For families living in four-room HDB flats, this translates to an increase in the average monthly electricity bill by about S$4.39 (US$3.33) before GST.

The gas tariff, meanwhile, will increase by 3.3 per cent to 23.51 cents per kWh, announced City Energy.

This is the third straight quarter of increases for electricity and gas prices.

SP Group attributed the latest hike to higher energy costs, which are made up of the cost of fuel and the cost of power generation.

REBATES FOR HOUSEHOLDS

To help cushion the impact of a scheduled GST hike, as well as increases in the carbon tax and the price of water, about 950,000 Singaporean households living in HDB flats will receive U-Save and service and conservancy charges (S&CC) rebates in January 2024.

These rebates - disbursed in April, July, October and January each year - are part of the permanent GST Voucher scheme and the Assurance Package.

“In FY2023, eligible households will receive double their regular U-Save rebates, and an additional S$20 per quarter of U-Save from January 2024 to cushion the impact of the increases in carbon tax and water price,” the Ministry of Finance said in a press release on Friday. 

The additional S$20 per quarter of U-Save, which will be provided every quarter from January 2024 to December 2025, was announced by Deputy Prime Minister and Finance Minister Lawrence Wong in September this year as part of a S$1.1 billion support package to help households with the cost of living.

The ministry said that on average, U-Save rebates provided for the 2023 fiscal year, amounted to about eight to 10 months of utility bills for households living in one- and two-room HDB flats.

For three- and four-room HDB flats, the rebates covered about four to six months of utility bills.

The U-Save rebates will be credited directly into households’ utilities accounts with SP Services, while the S&CC rebates will be credited directly into households’ S&CC accounts with their respective town councils.

(Image: SP Group)

SP Group, which owns and operates Singapore's electricity network, reviews the electricity tariffs every quarter based on guidelines set by the industry regulator, the Energy Market Authority (EMA).
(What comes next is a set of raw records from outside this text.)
C10H11NTe (space group P-1), at 2 GPa | rVV10 (remark: doubtful: the cell isn't fully relaxed) | average volume per atom 9.3 Å³ per atom; vs experiment: C10H11NTe (P-1) at ambient pressure: volume = 11.24 Å³/atom (294 K, diffraction)
rhombohedral CIN (space group R3m), at 1 gigapascals | r²SCAN+D3(BJ) | average volume per atom 23.3 Å³ per atom
monoclinic NiWSe$_{4}$ (space group P2/c), uniaxial strain ε = -0.75% along [100] | SevenNet-l3i5 (machine-learned potential) | average volume per atom 19.2 Å³ per atom
PtCuAl (space group Imma), at 10 GPa | EAM (force field) (remark: doubtful: it relaxed to a cell whose proportions differ from the given one's by over 8%) | average volume per atom 12.9 Å³ per atom
Ag2InSbSe4 (space group Fmmm) | DFT (PBEsol) | average volume per atom 22.3 Å³ per atom
orthorhombic CaCu$_{3}$PdZn$_{2}$ (space group Fmm2), under biaxial strain of +1.6% in the (001) plane | DFT (r2SCAN) | average volume per atom 15.4 Å³ per atom
Ba3SrMg2Si4O14 (space group Cm), +1% uniaxial strain along [010] | rigid-ion Morse (force field) | average volume per atom 15.5 Å³ per atom
C11H17NS3 (space group P1) | r²SCAN+D4 | average volume per atom 9.9 Å³ per atom
Cd6LaSc (space group P4/mmm) | PET-OMAD-S (machine-learned potential) | average volume per atom 22.5 Å³ per atom
hexagonal Sb$_{2}$Te, uniaxial strain ε = +1.5% along [11$\bar{2}$0] | rVV10 | average volume per atom 34.0 Å³ per atom
Ba3SrFe2Se9 (space group P3m1), at 6 GPa | DFT (PBEsol) (remark: not the ground state) | average volume per atom 23.2 Å³ per atom
trigonal SiO$_{2}$ (space group P$\bar{3}$m1) | r²SCAN+D3(BJ) | average volume per atom 9.3 Å³ per atom; vs experiment: SiO2 (P3221): volume = 12.55 Å³/atom (diffraction)
Pb3SeTe2 (space group P-3m1) | PET-OMat-S (machine-learned potential) | average volume per atom 33.5 Å³ per atom
cubic Cr$_{7}$Ge (space group Pm$\bar{3}$) | r²SCAN+rVV10 | average volume per atom 11.5 Å³ per atom
tetragonal V$_{5}$Al$_{4}$ (space group I4/mmm), under biaxial strain of +0.5% in the (110) plane | MACE-MPA-0 (machine-learned potential) | average volume per atom 14.2 Å³ per atom
tetragonal La$_{2}$Pd$_{3}$CuSi$_{4}$ (space group P$\bar{4}$m2) | PET-OMAD-S (machine-learned potential) | average volume per atom 17.6 Å³ per atom
SnCu3O4 (space group Pmm2) | MACE-MPA-0 (machine-learned potential) | average volume per atom 13.0 Å³ per atom
monoclinic Y$_{6}$As$_{2}$SbBi$_{3}$ (space group C2/m), uniaxial strain ε = -1.5% along [100] | PET-MAD-S 1.6 (machine-learned potential) | average volume per atom 28.5 Å³ per atom
rhombohedral Sr$_{3}$Ir$_{7}$Cu$_{2}$ (space group R$\bar{3}$m), at 2.5 gigapascals | hybrid DFT (HSE06) | average volume per atom 17.5 Å³ per atom
Ge3Bi2Te6 (space group R3m), -0.75% uniaxial strain along [11-20] | rVV10 | average volume per atom 32.3 Å³ per atom; vs experiment: unstrained Ge3Bi2Te6 (R3m): volume = 28.37 Å³/atom (diffraction)
orthorhombic Li$_{2}$HgSiS$_{2}$Se$_{2}$ (space group Ama2) | DFT (PBEsol) | average volume per atom 22.3 Å³ per atom
monoclinic Y$_{2}$Ag$_{2}$HfZrS$_{8}$ (space group C2/m) | hybrid DFT (HSE06) | average volume per atom 23.6 Å³ per atom
A15 V$_{3}$Ga | MACE-MPA-0 (machine-learned potential) | average volume per atom 13.7 Å³ per atom
Mn2IrCo2AuAl2 (space group Imma) | SevenNet-l3i5 (machine-learned potential) (remark: doubtful: it relaxed to a cell whose proportions differ from the given one's by over 8%) | average volume per atom 13.6 Å³ per atom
Calculated properties

TaZrN2 [P-6, no. 174]
functional: PET-OMAD-S (machine-learned potential)
formation energy from the elements: -1.51 eV atom⁻¹

In3PAs2 [P3m1, no. 156]
functional: GFN1-xTB (tight binding)
lowest q = 0 optical phonon frequency ν_opt (minus sign if imaginary): 19.35 cm-1

CdZn3Se4 [Pmm2, no. 25], +2.4% (100) biaxial strain
functional: HSE06@PBE
computed E_g^dir: 1.494 eV
measured: CdZn3Se4 (alloy, F-43m): band gap = 2.46 eV (film, 15 K, photoluminescence)

hexagonal diamond (C)
functional: GGA-PBE
unit-cell edge length a: 2.513 Å
c-axis lattice parameter: 4.182 Å
calculated density: 3.488 g/cm³
mean NN distance: 1.543 Å
shortest bond length from C to its first coordination sphere: 1.543 Å
longest center-to-vertex distance in the C coordination polyhedron: 1.566 Å
measured: a = 2.518, c = 4.183 Å (polycrystal, XRD Rietveld refinement); C (lonsdaleite (hexagonal diamond), P63/mmc): density = 3.51 g/cm³ (calculated density)

Ti2PtPdSi4 [Pm, no. 6], -3.6% (100) biaxial strain
functional: rVV10
cell volume per atom: 16.1 A^3/atom

HfSiS [P4/nmm]
functional: GGA-PBEsol
remark: without LO-TO splitting
highest phonon wavenumber at q = 0 (without LO–TO splitting): 376 cm-1

PbSi5 [P-1, no. 2]
functional: PET-OMat-S (machine-learned potential)
bulk modulus: 68 GPa

rock-salt RbCl
functional: r2SCAN meta-GGA
cell volume per atom: 36.2 A^3/atom
measured: volume = 35.60 Å³/atom (diffraction)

The electricity tariff consists of four components, including energy costs paid to power generation companies, and network costs paid to SG Group to recover the cost of transporting electricity through the power grid.

There is also a market support fee paid to SP Group that recovers the costs of billing and meter reading, as well as a fee paid to the energy market company that recovers the costs of operating the electricity wholesale market and power system.

The energy costs component is adjusted quarterly to reflect changes in the cost of fuel and power generation. The fuel cost is the cost of imported natural gas, which is tied to oil prices by commercial contracts.

The cost of power generation covers mainly the costs of operating the power stations, such as the manpower and maintenance costs, as well as the capital cost of the stations.